40th college reunion

April 9 , 1969

My fortieth college reunion is coming up next week. I will be in the Fall Convergence poetics conference in Bothell (near Seattle). Asylum's Press recently published my college senior thesis on Stein and Wittgenstein. The picture here is from Spring of my freshman year, during the occupation of Harvard's University Hall on April 9, 1969. Next to me is Richard Hyland.

A poem I wrote last year called "Strike!," published in the March issue of The Baffler,  reflects, in part, on the language of the Harvard strike. Here's my 1996 account of my college days from My Way: Speeches and Poems, from an interview with Loss Pequeno Glazier. The full interview, with more pictures, is here: Of course, now I've come around to "Rain Drops Keeping Falling on My Head" as a crucial work in the Burt Bacharach and Hal David songbook. For my class's 40th reuntion, I suppose the Boston Pops would do a symphonic version of "Sympathy for the Devil," which is what played in my dorm room those years. 

LPG:Then you attended Harvard, correct? This must have been quite a change from the cultural and social excitement of Manhattan. Was this a satisfying experience?

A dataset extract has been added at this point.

Computed values

## AlN (Fm-3m), +0.8% uniaxial strain along [111]
GLLB-SC results
calculated band gap: 7.64 eV
measured: unstrained AlN (hexagonal): band gap = 6.2 eV (300 K, direct)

CB:I found Harvard a rather unpleasant place and was shocked by the snobbism and arrogance. It was unbelievable to me that the “men” at the Freshman Commons would clink their glasses when a woman walked into the hall. If Katie Roiphe and other post-feminists would like to go back to this time, they can have it. This was the last year that you had to wear a tie and jacket to dinner; there were parietals in effect in the still all-male dorms. I found the environment suffocating and depressing. And living in Harvard Yard was like living in a zoo—with all the tourists taking pictures of you and your environs when you poked your head out the door.
            I have to say, it was an eye-opener to realize how few of my classmates actually cared about the arts, literature, history; though after a while it was possible to find like-minded souls. Still, Harvard students, on the whole, seemed contemptuous of the arts and of learning in a way I never encountered at Bronx Science; I soon came to realize that the enhanced admission for students from elite prep schools pulled down the intellectual, cultural, and moral level of the school, just as it does the country. Talk about affirmative action. In my year only one student from all the public schools of Chicago got into Harvard, while 40 percent of the classes at the elite schools were admitted. I got a real sense of where this was all going when I had a job doing child care at a 25th reunion. At the Boston Pops concert, the middle-aged Harvard grads gave a standing ovation to an orchestral version of “Raindrops Keep Falling on My Head.” I keep that image in mind when I think of our “elite” institutions and what they are doing for our culture.
            I was not alone in my distress. In my freshman year I became involved in the anti-war movement, even if my somewhat anarchic and pacifist politics did not sit well with some factions of SDS. I was impressed by many of the ideas of the New Left, and especially by the Port Huron statement and the concept of participatory democracy. And I certainly thought something had to be done to stop the war. I was in and out of University Hall during the 1969 occupation, but when the police were called I was in bed, right next door to the occupied building. I quickly slipped into the building and was arrested for trespassing in a case that was ultimately dismissed. Despite the dismissal in a court of law, I was put under indefinite “Warning” by Harvard’s Committee of Rights and Responsibilities (“We’re right, you’re responsible”). I have been amused and appalled to see how in the intervening years some of my classmates who did not take a stand of principle against the war have parlayed their own failure of political judgment into a source of pundit power: I am thinking here of James Fallows and Michael Kinsley.